- 1 constitution, 9 codexes and 312 laws make the main frame of Bulgarian law. And these digits do not include ratified international treaties as well as thousands of executive regulations which enjoy the same binding effect to the extent that a total cross-reference in a data base checks not less than 20 000 normative acts.
- If you ask an ordinary Bulgarian on the street the first three things he is proud of he will most probably answer : nature, yogurt and children and he will certainly miss the laws. Not because he can critically assess them but because a) he does not see them enforced and b) a failed justice is always blamed on bad laws- not on bad executives or bad courts. The curse is on the product and not on the producer. Top Bulgarian politicians are easy to recognize at international forums by their standard reaction to legal criticism “We acknowledge the problem but a new law is being drafted to tackle it”.

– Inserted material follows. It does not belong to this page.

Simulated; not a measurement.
{"molecule": "ReOF3", "what": "The cross section and rate for the ionisation of trifluorooxorhenium by electrons, with its polarisability, in the gas", "formula": "F3ORe", "about": "Each species is calculated as one molecule in vacuum, in its lowest form found. Molecules are chosen to fill series, and some have never been made.", "series": ["The ions of MOF3, in the gas", "The ions of ReOₙF3, in the gas", "The ions of ReOFₙ, in the gas"], "method": {"structure": "The lowest form found of the neutral, a triplet, from starts that the learned potential OrbMol-v2 proposed. It was relaxed in ωB97X-D3(BJ), in PySCF.", "cross_section": "The binary-encounter-Bethe (BEB) model of Kim and Rudd (Phys. Rev. A 50, 3954), a formula with no fitted constant, on the binding and kinetic energies of Hartree–Fock orbitals from PySCF 2.15.1. Those are in def2-TZVP. The highest level is moved to ωB97M-V's vertical ionisation energy, and the others keep Hartree–Fock's, which are often too deep. The rates depend strongly on those levels, so they're rougher than the peak. It's the total over all the ions that a collision gives, but leaves out excitation followed by autoionisation. Atoms beyond Ne have that basis uncontracted, and SBKJC core potentials, after Huo and Kim (Chem. Phys. Lett. 319, 576). Ionisation from those cores is left out. With a transition metal, Hartree–Fock can settle in another electronic state than DFT's, which wasn't tested for here. Where a repeat of such a molecule found another state, the peak moved by up to 14%.", "dipole_and_polarisability": "ωB97M-V without its VV10 term, in PySCF, with all electrons in x2c-TZVPPall and diffuse functions. The polarisability is the electronic part alone, from the dipole in small static fields."}, "checks_against_measurements": ["On 1 measured peak cross section of a transition metal's compound, BEB is off by 0.30 Å² (2.0%), but that is too few to judge.", "The rates, and the cross sections away from the peak, aren't checked.", "On 16 measured polarisabilities (of hydrides, halides, three metallocenes and OsO4), ωB97M-V is off by a mean of 0.31 Å³ (3.6%), which passes the limit of 6% that was set beforehand, as do its trends. It had no case like this one, so this counts as unchecked."], "vertical_ionisation_energy_eV": {"ωB97M-V": 10.52, "PBE0-D3(BJ)": 10.4, "r²SCAN-D4": 10.01, "B2GP-PLYP-D3(BJ)": 10.15, "CCSD(T)": 10.32}, "Hartree–Fock_orbitals_[binding_eV,kinetic_eV,electrons]": [[12.9, 64.4, 1, "moved to the ionisation energy"], [13.4, 75.5, 1], [15.7, 64.6, 1], [16.5, 66.6, 3], [17.1, 85.8, 1], [17.3, 76.2, 2], [17.9, 83.1, 3], [18.3, 82.4, 3], [19.1, 75.6, 3], [19.5, 73.8, 2], [20.2, 71.9, 4], [20.6, 75.2, 1], [21.0, 67.1, 1], [36.0, 81.5, 1], [36.9, 84.0, 1], [42.9, 106.1, 5], [43.6, 104.7, 1], [61.1, 54.3, 2], [63.2, 52.9, 1], [65.6, 53.2, 3], [105.0, 40.1, 1], [107.7, 39.6, 1], [562.5, 794.6, 2], [716.0, 1013.4, 6]], "BEB_cross_section_Å²": {"12 eV": 0.0546, "15 eV": 0.196, "20 eV": 0.861, "30 eV": 3.23, "50 eV": 5.84, "70 eV": 6.98, "100 eV": 7.56, "200 eV": 7.03, "500 eV": 4.68, "1000 eV": 2.99}, "its_peak": {"eV": 116, "Å²": 7.62}, "BEB_rate_coefficient_for_Maxwellian_electrons_m³_per_s": {"kT = 2 eV": {"value": 3.6e-17, "with_the_methods'_highest_and_lowest_ionisation_energies": [3.6e-17, 4.6e-17]}, "kT = 3 eV": {"value": 4e-16, "with_the_methods'_highest_and_lowest_ionisation_energies": [4e-16, 4.6e-16]}, "kT = 5 eV": {"value": 3.9e-15, "with_the_methods'_highest_and_lowest_ionisation_energies": [3.9e-15, 4.2e-15]}, "kT = 10 eV": {"value": 3.1e-14, "with_the_methods'_highest_and_lowest_ionisation_energies": [3.1e-14, 3.1e-14]}}, "in_ωB97M-V": {"dipole_moment_D": 1.25, "mean_polarisability_Å³": 6.11}, "atoms_in_ωB97X-D3(BJ)_Å": "Re 0.000 0.000 0.000; O -0.165 1.337 -0.971; F -0.476 0.428 1.749; F 1.614 -0.672 0.671; F -0.145 -1.546 -1.028", "run_times": ["ωB97X-D3(BJ) relaxations of a neutral species, with its vibrations, and its single points in four functionals and with spin–orbit coupling, and its ions at that structure, its Hartree–Fock orbitals and its dipole in small fields, in PySCF (5 atoms): 1,316 s on 4 vCPUs (AMD EPYC)."]}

- It appears to us that the technology of Bulgarian legislation suffers from two major defects:
– First : The country issues much more laws than it can enforce. There is no equation between the number of acting legal commands and the state’s capacity to enforce them, to cover them with actual sanctions. If a car battery can make 10 lamps light, not a single one will light if you connect to that same battery 100 lamps. It is like printing money without covering assets. Since 5 years Bulgaria is under a strict monetary board but it needs a new one – a legislative board to ban adoption of new laws if they are not secured by adequate enforcement. The enforcement deficit is nearing the point of enforcement bankruptcy. And no one cares because “…a new law is being drafted…”.
– Second : Many rules of law are no longer simple direct definitions for human behavior but are conditioned on discretion/ permission of administration. “You can carry so much cash abroad as the finance minister allows you to”. In this way the core of the law command, the will of the rule is transferred from parliament to government which erodes the separation of powers by this delegation of responsibilities. The actual disposition of the law norm is defined not by legislature but by executive. That is how most of the important Bulgarian laws cannot function without government regulations for implementation. The Ten God’s Commands of the Bible are still among the very few norms without such an executive crutch. The formulation of meaningful abstractions as norms of law is an obsessive and all-consuming vocation beyond the reach of passers-by in politics who hurry for a passionate rendezvous with the delights of power.
- We have not heard yet a reasonable explanation why the best acting Bulgarian laws : Law on Obligations and Contracts, Civil Procedure Code and Property law were adopted b/n 1950 –1952 i.e. in top Stalinist times and the Law on Normative Acts of 1973 in top totalitarian times.